_Activities_.
(1) List every researcher whose surname appears in the passage on capillary permeation in leaching, leaving out the citation numbers.
(2) According to the passage on capillary permeation in leaching, what was used to determine the liquid distribution non-invasively?

Liquid capillary permeation, including liquid infiltration of ore and the transportation of valuable minerals out of the ore with liquid, is widely existed in the leaching process. Ilankoon6,23, Yin31, Xue2, and Miao27 concluded that capillary permeation affects the liquid spread and mineral extraction in packed beds. However, only a few reports the capillary penetration. Yin31 studied the influence of particles and accumulation pores on lateral capillary permeation, and Mikhailov32 reported on the capillary rise during column leaching. These studies focussed on the height evolution of the wetting line on the column surface and capillary water absorption. However, the intra-particle capillary rise mechanisms at high-temperature condition of stope leaching were not explored.

However, due to the irregular ore shape after crushing, the capillary penetration inside the ore is difficult to be quantified. To address the aforementioned gaps in the research, in this study, the intra-particle capillary rise in stope leaching was innovatively analysed using MRI to determine the liquid distribution non-invasively. Cylindrical rock samples33 are selected to reduce the influence of shape factors and to obtain quantitative results. The influence of ore porosity and high-temperature on the capillary rise was investigated, and liquid capillary rise mechanisms were analysed. The study results can be used to establish a more accurate double permeable media model of stope leaching, and facilitate a comprehensive understanding of stope leaching hydrodynamics.

_Listed entries_.
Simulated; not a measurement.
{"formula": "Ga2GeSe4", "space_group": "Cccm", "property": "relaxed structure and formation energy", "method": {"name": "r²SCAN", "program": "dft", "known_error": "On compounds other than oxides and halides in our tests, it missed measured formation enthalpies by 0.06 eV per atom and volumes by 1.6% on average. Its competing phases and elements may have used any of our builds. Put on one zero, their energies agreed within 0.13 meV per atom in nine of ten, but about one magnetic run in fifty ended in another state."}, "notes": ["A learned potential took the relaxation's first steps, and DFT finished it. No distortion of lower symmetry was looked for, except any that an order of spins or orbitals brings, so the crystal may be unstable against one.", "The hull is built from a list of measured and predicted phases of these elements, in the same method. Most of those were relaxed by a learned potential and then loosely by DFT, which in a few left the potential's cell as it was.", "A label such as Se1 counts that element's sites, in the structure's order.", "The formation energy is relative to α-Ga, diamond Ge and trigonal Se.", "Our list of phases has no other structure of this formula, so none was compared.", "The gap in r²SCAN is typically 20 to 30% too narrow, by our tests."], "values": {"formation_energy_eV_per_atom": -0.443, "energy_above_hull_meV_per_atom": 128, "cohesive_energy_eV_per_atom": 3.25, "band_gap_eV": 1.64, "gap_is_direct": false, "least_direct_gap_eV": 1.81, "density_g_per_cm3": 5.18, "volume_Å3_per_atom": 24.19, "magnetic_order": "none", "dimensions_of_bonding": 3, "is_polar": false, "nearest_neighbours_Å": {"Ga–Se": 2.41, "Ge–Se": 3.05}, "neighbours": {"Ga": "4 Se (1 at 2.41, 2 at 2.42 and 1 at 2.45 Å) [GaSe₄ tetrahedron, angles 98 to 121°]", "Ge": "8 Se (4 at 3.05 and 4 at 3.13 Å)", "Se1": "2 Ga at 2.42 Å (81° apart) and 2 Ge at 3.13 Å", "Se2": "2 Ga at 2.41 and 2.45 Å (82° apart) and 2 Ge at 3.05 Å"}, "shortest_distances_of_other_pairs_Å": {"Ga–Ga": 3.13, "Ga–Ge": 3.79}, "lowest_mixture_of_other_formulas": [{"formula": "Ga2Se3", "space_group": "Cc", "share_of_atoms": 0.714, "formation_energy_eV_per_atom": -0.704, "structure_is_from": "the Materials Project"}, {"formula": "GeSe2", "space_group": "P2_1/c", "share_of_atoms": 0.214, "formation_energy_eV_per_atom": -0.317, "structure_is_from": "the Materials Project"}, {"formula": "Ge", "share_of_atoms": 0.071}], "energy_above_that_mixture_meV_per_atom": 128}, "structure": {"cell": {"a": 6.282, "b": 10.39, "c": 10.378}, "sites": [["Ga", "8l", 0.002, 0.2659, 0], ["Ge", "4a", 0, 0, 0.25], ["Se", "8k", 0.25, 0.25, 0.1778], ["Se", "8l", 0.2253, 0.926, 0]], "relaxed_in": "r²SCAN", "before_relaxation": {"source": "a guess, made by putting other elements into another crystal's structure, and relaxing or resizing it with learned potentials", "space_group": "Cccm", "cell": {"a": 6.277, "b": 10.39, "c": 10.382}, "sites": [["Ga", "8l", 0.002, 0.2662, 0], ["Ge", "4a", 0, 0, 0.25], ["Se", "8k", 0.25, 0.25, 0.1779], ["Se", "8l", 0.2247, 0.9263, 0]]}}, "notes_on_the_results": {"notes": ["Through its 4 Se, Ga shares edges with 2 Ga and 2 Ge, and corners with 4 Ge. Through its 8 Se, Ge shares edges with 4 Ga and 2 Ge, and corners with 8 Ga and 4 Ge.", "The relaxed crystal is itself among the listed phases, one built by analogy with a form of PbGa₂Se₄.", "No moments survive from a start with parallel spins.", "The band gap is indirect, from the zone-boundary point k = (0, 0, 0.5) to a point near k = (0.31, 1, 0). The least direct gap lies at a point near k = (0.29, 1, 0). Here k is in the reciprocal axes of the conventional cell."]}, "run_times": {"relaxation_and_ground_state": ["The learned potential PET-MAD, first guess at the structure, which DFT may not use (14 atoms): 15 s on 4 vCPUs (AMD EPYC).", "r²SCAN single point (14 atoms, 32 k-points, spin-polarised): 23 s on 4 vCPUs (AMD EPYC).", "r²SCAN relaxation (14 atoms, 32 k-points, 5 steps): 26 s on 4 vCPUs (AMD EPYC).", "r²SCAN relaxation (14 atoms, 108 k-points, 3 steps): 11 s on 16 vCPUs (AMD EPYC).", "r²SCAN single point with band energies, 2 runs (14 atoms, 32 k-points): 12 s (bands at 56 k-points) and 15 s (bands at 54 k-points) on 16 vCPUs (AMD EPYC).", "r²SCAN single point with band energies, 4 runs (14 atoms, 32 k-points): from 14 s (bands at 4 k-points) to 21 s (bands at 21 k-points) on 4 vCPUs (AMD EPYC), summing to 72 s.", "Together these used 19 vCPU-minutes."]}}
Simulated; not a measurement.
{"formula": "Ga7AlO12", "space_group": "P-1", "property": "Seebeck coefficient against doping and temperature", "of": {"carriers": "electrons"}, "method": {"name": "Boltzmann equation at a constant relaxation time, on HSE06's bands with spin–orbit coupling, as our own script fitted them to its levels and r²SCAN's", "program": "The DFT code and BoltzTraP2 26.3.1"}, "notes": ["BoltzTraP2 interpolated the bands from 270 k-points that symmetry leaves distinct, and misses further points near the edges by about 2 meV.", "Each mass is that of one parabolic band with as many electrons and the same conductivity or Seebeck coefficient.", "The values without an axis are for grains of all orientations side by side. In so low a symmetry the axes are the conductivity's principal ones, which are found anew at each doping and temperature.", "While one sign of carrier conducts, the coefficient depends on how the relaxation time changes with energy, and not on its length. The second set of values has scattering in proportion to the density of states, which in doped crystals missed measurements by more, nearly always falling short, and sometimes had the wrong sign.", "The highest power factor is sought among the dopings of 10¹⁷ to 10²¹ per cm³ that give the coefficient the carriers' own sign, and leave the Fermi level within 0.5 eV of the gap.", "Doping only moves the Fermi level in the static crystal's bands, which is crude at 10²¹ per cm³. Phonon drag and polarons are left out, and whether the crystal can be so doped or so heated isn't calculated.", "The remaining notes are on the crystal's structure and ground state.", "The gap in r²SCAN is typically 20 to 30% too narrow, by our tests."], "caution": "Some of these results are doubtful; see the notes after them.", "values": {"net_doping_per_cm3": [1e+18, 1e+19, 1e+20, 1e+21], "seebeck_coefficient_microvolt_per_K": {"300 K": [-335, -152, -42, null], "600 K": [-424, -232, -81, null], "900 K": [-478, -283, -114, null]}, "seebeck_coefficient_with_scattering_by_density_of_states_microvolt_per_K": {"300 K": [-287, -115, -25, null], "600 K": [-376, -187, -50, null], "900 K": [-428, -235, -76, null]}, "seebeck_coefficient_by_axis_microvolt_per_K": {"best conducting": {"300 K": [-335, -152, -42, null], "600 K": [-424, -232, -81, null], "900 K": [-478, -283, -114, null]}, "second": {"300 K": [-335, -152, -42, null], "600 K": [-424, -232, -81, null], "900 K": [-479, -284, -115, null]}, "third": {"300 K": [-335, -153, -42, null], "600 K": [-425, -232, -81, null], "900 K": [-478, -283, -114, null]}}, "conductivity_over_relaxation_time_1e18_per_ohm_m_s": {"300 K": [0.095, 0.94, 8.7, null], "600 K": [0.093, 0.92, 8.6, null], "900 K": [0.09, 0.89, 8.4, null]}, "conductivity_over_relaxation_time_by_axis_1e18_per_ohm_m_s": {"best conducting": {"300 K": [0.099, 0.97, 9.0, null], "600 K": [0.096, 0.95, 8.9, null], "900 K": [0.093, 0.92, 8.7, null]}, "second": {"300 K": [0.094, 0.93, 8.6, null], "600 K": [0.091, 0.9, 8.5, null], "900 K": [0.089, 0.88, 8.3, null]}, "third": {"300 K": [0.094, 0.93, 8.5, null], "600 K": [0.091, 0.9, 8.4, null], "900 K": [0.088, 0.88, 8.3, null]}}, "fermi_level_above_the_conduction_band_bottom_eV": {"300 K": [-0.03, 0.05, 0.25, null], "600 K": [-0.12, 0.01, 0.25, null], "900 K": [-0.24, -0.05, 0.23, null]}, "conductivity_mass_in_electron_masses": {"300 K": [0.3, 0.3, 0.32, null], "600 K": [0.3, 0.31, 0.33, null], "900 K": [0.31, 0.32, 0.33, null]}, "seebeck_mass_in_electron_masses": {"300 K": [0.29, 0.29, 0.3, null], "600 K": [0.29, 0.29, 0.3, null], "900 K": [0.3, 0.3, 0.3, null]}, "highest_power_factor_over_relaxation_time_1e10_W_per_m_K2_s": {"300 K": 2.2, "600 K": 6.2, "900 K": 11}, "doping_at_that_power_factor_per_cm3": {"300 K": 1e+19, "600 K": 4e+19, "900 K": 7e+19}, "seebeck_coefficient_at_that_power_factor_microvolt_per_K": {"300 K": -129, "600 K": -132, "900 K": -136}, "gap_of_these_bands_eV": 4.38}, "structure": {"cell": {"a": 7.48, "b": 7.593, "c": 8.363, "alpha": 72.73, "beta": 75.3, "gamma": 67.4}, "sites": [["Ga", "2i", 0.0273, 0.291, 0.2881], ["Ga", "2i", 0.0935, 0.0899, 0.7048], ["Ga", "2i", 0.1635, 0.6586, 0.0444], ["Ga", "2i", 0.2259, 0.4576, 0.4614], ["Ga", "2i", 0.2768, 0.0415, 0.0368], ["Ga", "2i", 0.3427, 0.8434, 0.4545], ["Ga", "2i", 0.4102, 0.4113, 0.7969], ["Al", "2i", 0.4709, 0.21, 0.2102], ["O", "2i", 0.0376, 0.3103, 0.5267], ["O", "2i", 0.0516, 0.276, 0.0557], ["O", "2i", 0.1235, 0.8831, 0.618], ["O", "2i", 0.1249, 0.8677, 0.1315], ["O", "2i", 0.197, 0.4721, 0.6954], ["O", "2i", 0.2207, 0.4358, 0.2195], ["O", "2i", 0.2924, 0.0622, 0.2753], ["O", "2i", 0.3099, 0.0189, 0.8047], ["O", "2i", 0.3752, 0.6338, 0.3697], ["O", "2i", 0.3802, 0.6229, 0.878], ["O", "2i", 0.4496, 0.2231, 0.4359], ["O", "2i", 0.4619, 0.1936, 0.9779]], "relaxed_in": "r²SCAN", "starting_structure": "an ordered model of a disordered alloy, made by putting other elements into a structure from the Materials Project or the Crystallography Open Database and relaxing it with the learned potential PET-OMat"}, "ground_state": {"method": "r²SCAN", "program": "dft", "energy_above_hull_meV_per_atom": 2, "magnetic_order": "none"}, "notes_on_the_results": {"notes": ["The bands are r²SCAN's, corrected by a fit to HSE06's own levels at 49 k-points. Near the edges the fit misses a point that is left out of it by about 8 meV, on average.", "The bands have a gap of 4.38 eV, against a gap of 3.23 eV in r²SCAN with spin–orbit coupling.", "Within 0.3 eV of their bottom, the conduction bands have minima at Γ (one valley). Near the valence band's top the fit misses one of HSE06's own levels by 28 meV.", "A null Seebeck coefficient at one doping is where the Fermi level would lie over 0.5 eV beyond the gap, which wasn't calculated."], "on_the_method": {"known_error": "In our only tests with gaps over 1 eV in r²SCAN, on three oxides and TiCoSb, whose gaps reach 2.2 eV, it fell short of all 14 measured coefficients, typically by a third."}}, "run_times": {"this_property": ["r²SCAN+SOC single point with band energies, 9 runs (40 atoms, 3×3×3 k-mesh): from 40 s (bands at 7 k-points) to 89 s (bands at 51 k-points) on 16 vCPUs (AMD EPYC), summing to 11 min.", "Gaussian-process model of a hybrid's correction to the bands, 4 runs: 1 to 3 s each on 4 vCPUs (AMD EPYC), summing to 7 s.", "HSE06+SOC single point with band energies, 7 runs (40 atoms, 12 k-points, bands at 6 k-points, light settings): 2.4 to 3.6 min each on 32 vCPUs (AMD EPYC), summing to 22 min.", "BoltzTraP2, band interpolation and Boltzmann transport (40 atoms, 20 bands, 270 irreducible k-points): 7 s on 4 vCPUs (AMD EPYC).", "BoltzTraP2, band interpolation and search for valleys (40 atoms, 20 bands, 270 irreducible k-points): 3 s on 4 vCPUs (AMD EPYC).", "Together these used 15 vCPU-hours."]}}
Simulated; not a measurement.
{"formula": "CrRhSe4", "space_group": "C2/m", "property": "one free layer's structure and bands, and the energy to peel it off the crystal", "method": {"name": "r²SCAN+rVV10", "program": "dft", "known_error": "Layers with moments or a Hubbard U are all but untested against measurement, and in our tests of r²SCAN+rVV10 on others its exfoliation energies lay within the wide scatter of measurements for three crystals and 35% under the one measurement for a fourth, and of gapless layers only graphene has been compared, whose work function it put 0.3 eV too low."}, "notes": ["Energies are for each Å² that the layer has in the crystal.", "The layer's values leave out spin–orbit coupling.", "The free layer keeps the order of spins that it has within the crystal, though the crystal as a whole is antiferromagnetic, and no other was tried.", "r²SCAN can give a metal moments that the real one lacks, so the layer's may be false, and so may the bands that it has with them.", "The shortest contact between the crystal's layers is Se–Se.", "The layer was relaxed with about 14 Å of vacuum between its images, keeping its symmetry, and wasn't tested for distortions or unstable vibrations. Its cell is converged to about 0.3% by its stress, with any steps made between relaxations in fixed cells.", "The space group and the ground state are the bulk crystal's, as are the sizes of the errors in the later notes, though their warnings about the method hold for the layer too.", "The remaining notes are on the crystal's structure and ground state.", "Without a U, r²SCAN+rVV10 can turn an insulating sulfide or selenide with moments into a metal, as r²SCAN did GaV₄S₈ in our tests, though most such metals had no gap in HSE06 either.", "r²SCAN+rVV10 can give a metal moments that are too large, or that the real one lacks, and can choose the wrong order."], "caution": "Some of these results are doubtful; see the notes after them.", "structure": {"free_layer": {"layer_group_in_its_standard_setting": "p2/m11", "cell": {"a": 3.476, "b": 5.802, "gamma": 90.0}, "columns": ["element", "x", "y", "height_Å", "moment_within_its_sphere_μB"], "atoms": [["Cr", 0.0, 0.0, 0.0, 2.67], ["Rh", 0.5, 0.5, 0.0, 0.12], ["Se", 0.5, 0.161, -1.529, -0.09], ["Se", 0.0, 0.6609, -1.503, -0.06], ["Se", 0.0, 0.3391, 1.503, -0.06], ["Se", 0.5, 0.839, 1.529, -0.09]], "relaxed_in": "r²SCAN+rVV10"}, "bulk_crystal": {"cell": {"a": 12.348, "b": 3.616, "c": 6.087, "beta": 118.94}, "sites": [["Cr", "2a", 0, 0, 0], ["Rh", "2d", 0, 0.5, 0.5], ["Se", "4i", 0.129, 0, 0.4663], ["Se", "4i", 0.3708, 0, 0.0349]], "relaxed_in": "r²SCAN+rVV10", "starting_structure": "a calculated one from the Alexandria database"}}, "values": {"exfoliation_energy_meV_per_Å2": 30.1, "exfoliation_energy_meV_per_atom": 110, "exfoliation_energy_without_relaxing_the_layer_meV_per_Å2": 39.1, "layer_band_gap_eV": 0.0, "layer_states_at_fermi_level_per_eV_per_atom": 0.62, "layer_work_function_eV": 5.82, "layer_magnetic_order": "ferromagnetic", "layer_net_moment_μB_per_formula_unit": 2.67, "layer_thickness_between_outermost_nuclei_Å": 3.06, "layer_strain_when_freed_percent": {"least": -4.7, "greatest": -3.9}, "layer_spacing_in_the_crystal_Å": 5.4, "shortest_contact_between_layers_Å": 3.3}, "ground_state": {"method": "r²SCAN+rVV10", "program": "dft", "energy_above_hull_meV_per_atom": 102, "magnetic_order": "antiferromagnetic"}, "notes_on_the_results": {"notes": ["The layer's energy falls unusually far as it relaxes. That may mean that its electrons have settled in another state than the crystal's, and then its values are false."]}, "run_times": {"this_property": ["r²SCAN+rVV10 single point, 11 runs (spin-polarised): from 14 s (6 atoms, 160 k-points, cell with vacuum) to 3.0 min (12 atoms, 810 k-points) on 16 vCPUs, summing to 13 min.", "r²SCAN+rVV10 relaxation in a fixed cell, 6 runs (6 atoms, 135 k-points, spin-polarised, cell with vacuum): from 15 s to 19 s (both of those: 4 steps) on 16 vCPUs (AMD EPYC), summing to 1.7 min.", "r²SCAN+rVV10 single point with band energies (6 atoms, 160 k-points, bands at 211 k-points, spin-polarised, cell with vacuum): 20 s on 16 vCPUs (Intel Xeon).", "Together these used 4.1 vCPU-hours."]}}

_Task-by-task solutions_.
(1) Ilankoon, Yin, Xue, Miao, Mikhailov

(2) MRI